Mrs Robbins expected to receive compensation of about $2.6 million.

Instead, she has found herself involved in a dispute with the FPA, which now argues the contractually agreed method for determining the value of the improvements effectively mean they have zero dollar value.

Under the contract, the FPA was required to pay compensation to Container Refrigeration unless Container Refrigeration decided to move the improvements to another site, or was asked to remove them by the FPA.

If they were not removed, the parties were to come to an agreement on the amount of the compensation to be paid, or each employ a valuer who would get together to determine the “fair value”.

But here’s where it gets interesting: in reaching an opinion as to the “fair value” of the abandoned improvements, the valuers are required to take into account the age, condition and state of repair of the improvements and “the balance of the term remaining [on the lease]”.

Of course, the only reason compensation ever becomes payable is because the lease has come to an end.
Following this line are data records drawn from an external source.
Computed properties of Ge3Sn2S5Se5 (P3m1)

Ge3Sn2S5Se5 was modelled from Hf3Sn2S5Se5 (P3m1; itself made from HfS2 by substitution) by replacing Hf by Ge.

Structure relaxed by r2SCAN+D3(BJ) in our DFT code. Also run on that structure: the hybrid HSE06+D3(BJ) (VASP). Relaxed separately: rVV10 (our DFT code).

Computing times, on virtual CPUs of a shared AMD EPYC server
Method | k-points | One run
r2SCAN+D3(BJ) (our DFT code) | 9×9×1 | 1.8 min on 1 CPU
rVV10 (our DFT code) | 9×9×1 | 66 s on 1 CPU
r2SCAN+rVV10 (our DFT code) | 9×9×1 | 65 s on 2 CPUs
HSE06+D3(BJ) (VASP) | 8×8×1 | not given
HSE06+D3(BJ) (our DFT code) | 9×9×1 | 1.9 min on 6 CPUs
One run is the wall time to compute the 15-atom cell from scratch, at fixed geometry with those k-points, plus any analysis of its bands, orbitals and charges, which differs between methods. HSE06+D3(BJ) (VASP) takes its exact exchange from every second k-point along each axis.

The formation energy's elemental references include the S8 molecule.

The crystal is trigonal (P3m1). Its primitive cell in POSCAR format:
Ge3Sn2S5Se5
1.0
3.6014 0 0
-1.8007 3.1189 0
0 0 30.1937
S Se Sn Ge
5 5 2 3
Direct
0.6667 0.3333 0.1452
0.3333 0.6667 0.0454
0.6667 0.3333 0.3512
0.6667 0.3333 0.9574
0.3333 0.6667 0.8575
0.3333 0.6667 0.2489
0.6667 0.3333 0.5494
0.3333 0.6667 0.4446
0.6667 0.3333 0.7538
0.3333 0.6667 0.6479
0 0 0.1945
0 0 0.8083
0 0 0.0014
0 0 0.3957
0 0 0.5987

Sn has 3 S at 2.56 and 3 Se at 2.65 Å.

Property | r2SCAN+D3(BJ) | HSE06+D3(BJ) | rVV10
Band gap (eV) | 0.13 | 0.51 | 0.00
Formation energy (eV/atom) | −0.326 | n/a | −0.235
Volume per atom (Å³) | 22.61 | n/a | 23.36
Bulk modulus (GPa) | n/a | n/a | 36
Shear modulus (GPa) | n/a | n/a | 16
Highest TO phonon at Γ (cm⁻¹) | 370 | n/a | 333

At 0 K, r2SCAN+D3(BJ) finds no imaginary vibration at the zone centre.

Tetragonal Ta3Ag3Sn2 from first principles

Ta3Ag3Sn2 was derived from Zr3Ag3Sn2 (Pm; itself made from Ag3Sn by substitution) by replacing Zr by Ta.

We optimised the atoms and lattice with plane-wave LDA in VASP, keeping the symmetry. For comparison we relaxed it with the machine-learned potential PET-OMat-S.

Computing times, on virtual CPUs of a shared server
Method | k-points | One run
LDA (VASP) | 8×8×5 | 3.1 min on 2 CPUs
PET-OMat-S | n/a | under 1 s on 1 CPU
One run is the wall time to compute the 8-atom cell from scratch, at fixed geometry with those k-points, plus any analysis of its bands, orbitals and charges, which differs between methods.

The density of states is a broadened average over interpolated bands, and can be 20% or more from the value at the Fermi level itself.

The crystal is tetragonal (P4mm). Its primitive cell in POSCAR format:
Ta3Ag3Sn2
1.0
4.0499 0 -0.0002
0 4.0499 0
0.0004 0 8.6078
Ta Ag Sn
3 3 2
Direct
0.75 0 0.4936
0.25 0 0.2508
0.75 0.5 0.2508
0.25 0.5 0.0011
0.25 0 0.7534
0.75 0.5 0.7534
0.75 0 0.9922
0.25 0.5 0.5045

Method | Formation energy (eV/atom) | Volume per atom (Å³) | Bulk modulus (GPa) | Density of states at E_F (states/eV per atom)
LDA | 0.065 | 17.65 | n/a | 0.54
PET-OMat-S | 0.100 | 19.07 | 112 | n/a

It has no band gap in LDA, and the states at the Fermi level are mainly Ta d.

At 0 K, PET-OMat-S finds no imaginary vibration in a supercell of 32 atoms. In LDA it is unstable against its elements.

Crystal record: Nb3V (Fm-3m)

This crystal was modelled from V (Im-3m) by replacing 75% of the V by Nb in an ordered pattern.

Structure relaxed by PBE in the program VASP. Relaxed separately: the machine-learned potential PET-OMAD-S.

Computing times, on virtual CPUs of a shared server
Method | k-points | One run
PBE (VASP) | 10×10×10 | 46 s on 1 CPU
PET-OMAD-S | n/a | under 1 s on 1 CPU
One run is the wall time to compute the 4-atom cell from scratch, at fixed geometry with those k-points, plus any analysis of its bands, orbitals and charges, which differs between methods.

PBE: This metal's shear constants change too much with the k-mesh or smearing to give. The plasma energy is the unscreened one, from the bands' slopes on the Fermi surface, which was sampled on a fine grid of its own, and not on the k-mesh. It is not the plasmon's energy, which is shifted by transitions between bands. Among metals that have been measured, Drude fits to optical data mostly come within 10% of such values for simple and noble metals. They are up to about 40% lower for transition metals and their compounds, and lower still for strongly correlated ones. The product ρλ of resistivity and mean free path follows from the Fermi surface alone, which was sampled on a fine grid of its own, and not on the k-mesh. It assumes one mean free path λ for all electrons, and gives neither ρ nor λ by itself. The smaller it is, the less resistivity a thin film's or wire's surfaces add. As a guide to real films it is rough: among metals that have been measured, fits to resistivity against thickness match it for some, and are larger for most, at times tenfold.

Property | Method and value
Formation energy (eV/atom) | PBE gives 0.044, PET-OMAD-S gives 0.047
Volume per atom (Å³) | PBE gives 17.00, PET-OMAD-S gives 16.45
Drude plasma energy (mean over directions), in eV | PBE gives 7.89
Resistivity times mean free path, ρλ (mean over directions), in 10⁻¹⁶ Ω m² | PBE gives 4.26

It has no band gap in PBE, and the states at the Fermi level are mainly Nb d and V d.

At 0 K, PBE finds no imaginary vibration at the zone centre. In PBE it is unstable against its elements.

The crystal is cubic (Fm-3m). Its primitive cell in POSCAR format:
Nb3V
1.0
3.2398 3.2398 0
3.2398 0 3.2398
0 -3.2398 -3.2398
V Nb
1 3
Direct
0 0 0
0.25 0.25 0.75
0.5 0.5 0.5
0.75 0.75 0.25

Computed properties of SnSi7Ge8 (Pm)

The starting structure is that of SiGe (F-43m), with 1/8 of the Si replaced by Sn in one ordered arrangement.

We optimised the atoms and lattice with plane-wave PBEsol in VASP, keeping the symmetry. We then ran the hybrid HSE06@PBE (GPAW) and GLLB-SC (GPAW) on the result. For comparison we relaxed it with the machine-learned potential PET-OMat-S.

Computing times, on virtual CPUs of a shared server
Method | k-points | One run
PBEsol (VASP) | 4×6×2 | not given
GLLB-SC (GPAW) | 4×6×2 | 3.2 min on 2 CPUs
HSE06@PBE (GPAW) | 2×4×1 | 77 s on 2 CPUs
PET-OMat-S | n/a | under 1 s on 1 CPU
One run is the wall time to compute the 16-atom cell from scratch, at fixed geometry with those k-points, plus any analysis of its bands, orbitals and charges, which differs between methods.

The HSE06@PBE k-mesh misses a band edge, which was reached by a step of 0.24 eV along the PBEsol bands.

Property | Method and value
Band gap (eV) | PBEsol gives 0.17, HSE06@PBE gives 0.79, GLLB-SC gives 0.54
Formation energy (eV/atom) | PBEsol gives 0.041, PET-OMat-S gives 0.048
Volume per atom (Å³) | PBEsol gives 22.04, PET-OMat-S gives 22.82
Bulk modulus (GPa) | PET-OMat-S gives 68

At 0 K, PET-OMat-S finds no imaginary vibration in a supercell of 64 atoms. In PBEsol it is unstable against its elements.

The crystal is monoclinic (Pm). Its primitive cell in POSCAR format:
SnSi7Ge8
1.0
0 -1.1985 6.7598
3.9677 0 0
0 13.1508 0.0004
Si Ge Sn
7 8 1
Direct
0.0002 0 0.9998
0.7444 0 0.2446
0.5002 0 0.5008
0.2554 0 0.7557
0.5005 0.5 0.0001
0.2515 0.5 0.2468
0.7481 0.5 0.7528
0.6851 0 0.0598
0.4361 0 0.3125
0.2092 0 0.5724
0.9376 0 0.8126
0.1889 0.5 0.0607
0.9328 0.5 0.2987
0.6714 0.5 0.5673
0.4393 0.5 0.8163
0.9994 0.5 0.499

Si has 4 Ge at 2.35 to 2.44 Å; Sn has 4 Ge at 2.54 to 2.59 Å.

Tetragonal IrCu2Zn from first principles

This crystal was derived from IrRh2Zn (I4/mmm) by replacing Rh by Cu.

Method
Our DFT code relaxed the cell in r2SCAN, with our DFT code's soft PAW datasets, plane waves to 500 eV, Gaussian smearing of 0.1 eV. A copy was also relaxed with PBEsol (our DFT code).

Computing times, on virtual CPUs of a shared AMD EPYC server
Method | k-points | One run
r2SCAN (our DFT code) | 14×14×14 | 57 s on 1 CPU
PBEsol (our DFT code) | 14×14×14 | 41 s on 1 CPU
TM (VASP) | 14×14×14 | not given
LAK (VASP) | 14×14×14 | not given
HSE06 (our DFT code) | 11×11×11 | 34 s on 8 CPUs
RPA@r2SCAN (VASP) | n/a | not given
One run is the wall time to compute the 4-atom cell from scratch, at fixed geometry with those k-points, plus any analysis of its bands, orbitals and charges, which differs between methods. The RPA's time for a cell covers about twenty starts of its program, on the primitive cell and several k-meshes, which count as one run.

The plasma energy is the unscreened one, from the bands' slopes on the Fermi surface, which was sampled on a fine grid of its own, and not on the k-mesh. It is not the plasmon's energy, which is shifted by transitions between bands. Among metals that have been measured, Drude fits to optical data mostly come within 10% of such values for simple and noble metals. They are up to about 40% lower for transition metals and their compounds, and lower still for strongly correlated ones. The mean over directions is a root mean square. Spin-orbit coupling can matter with Ir: in tests on metals with 5d elements, it lowered the plasma energy by 5% typically and 17% at most. The resistivity is only the part that phonons cause in a perfect, ordered crystal, by the Boltzmann equation with harmonic phonons and no thermal expansion. In tests, half of 74 compounds measured 1.1 to 2 times r2SCAN's value, or 1.2 to 2.1 times PBEsol's, in part from their defects. A quarter measured more, carbides often several times as much, and a few about a third less than was computed. Spin-orbit coupling is left out, and can matter with Ir: in tests with Ta, W, Re, Ir and Pt, leaving it out put the resistivity 4 to 36% low. The mean over directions is the inverse of the mean conductivity, and is near a polycrystal's value.

Structure
The crystal is tetragonal (I4/mmm). Its primitive cell in POSCAR format:
IrCu2Zn
1.0
-1.8635 1.8635 3.6596
1.8635 -1.8635 3.6596
1.8635 1.8635 -3.6596
Zn Cu Ir
1 2 1
Direct
0.5 0.5 0
0.75 0.25 0.5
0.25 0.75 0.5
0 0 0

Properties
Property | Method and value
Formation energy (eV/atom) | r2SCAN gives −0.008, PBEsol gives 0.024
Volume per atom (Å³) | r2SCAN gives 12.71, PBEsol gives 12.56
Resistivity from phonons at 300 K (mean over directions), in μΩ cm | r2SCAN gives 11.1, PBEsol gives 10.8
Drude plasma energy (mean over directions), in eV | r2SCAN gives 5.02, PBEsol gives 4.89

It has no band gap in r2SCAN, and the states at the Fermi level are mainly Ir d and Cu d. It has none in HSE06 either. The machine-learned potential SevenNet-0 has no result, as it relaxes the crystal to another structure.

Stability
At 0 K, r2SCAN finds no imaginary vibration in a supercell of 500 atoms. The RPA's numerical error is about 5 meV per atom in a crystal with a clear gap and 15 in one without, or at times three times that, so it doesn't resolve smaller differences. In RPA@r2SCAN (VASP), at the r2SCAN geometry, this crystal's formation energy from the elements is −0.014 eV/atom.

The question of compensation, therefore, only ever arises when the balance of the term remaining is zero.

The FPA’s valuer, David Molony from McGees Property, found in his report that the value of the improvements were $0 because there was no term remaining on the lease, but warned there could be: “An alternate legal precedent/position supporting a different assumption regarding the balance term and/or how the assumed balance term would influence ‘fair value’ and how it is calculated.”

Upon receiving their valuer’s report, the FPA, which previously offered Mrs Robbins $200,000 for the abandoned improvements, revised its compensation offer to $0.

UWA Law School senior lecturer Sagi Peari said the courts took seriously the literal meaning of any clause contained within a contract so as to provide predictability to the parties.

This was especially the case when contracts involved only commercial parties. However, there was a common sense exception that allowed the court to interpret clauses in a different way if they could be shown to be a nonsense, he said.

“If the language is not clear and the judge or arbitrator decides it is not clear and that it contradicts common sense, they can offer another interpretation. But they will be very conservative in incorporating something that the parties didn’t actually say,” Dr Peari said. “The nonsense must be really nonsense.”

Mrs Robbins said the FPA’s argument about fair value was just one in a series of arguments the authority had put forward to avoid having to pay compensation.

“For the [FPA] to continue to fight people tooth and nail instead of fair value being paid as an absolute right, which in reality it is, is injustice at its very worst,” she said.

Mrs Robbins said the company had met directly with the FPA board in late 2019, but had been unable to reach agreement on compensation.

FPA manager corporate and community relations Neil Stanbury said three separate offers of compensation had been made for the improvements abandoned by Container Transport, but all had been rejected.

“Because the parties have not agreed on a compensation amount, the lease provides for the amount to be determined by commercial arbitration. Robbins Enterprises has to date chosen not to progress this avenue to resolve the issue,” he said.

“Robbins Enterprises has declined to meet or engage in discussions with Fremantle Ports. We have expressed on numerous occasions our willingness to resolve the matter, either directly or through their representatives, however, these offers have not been taken up.”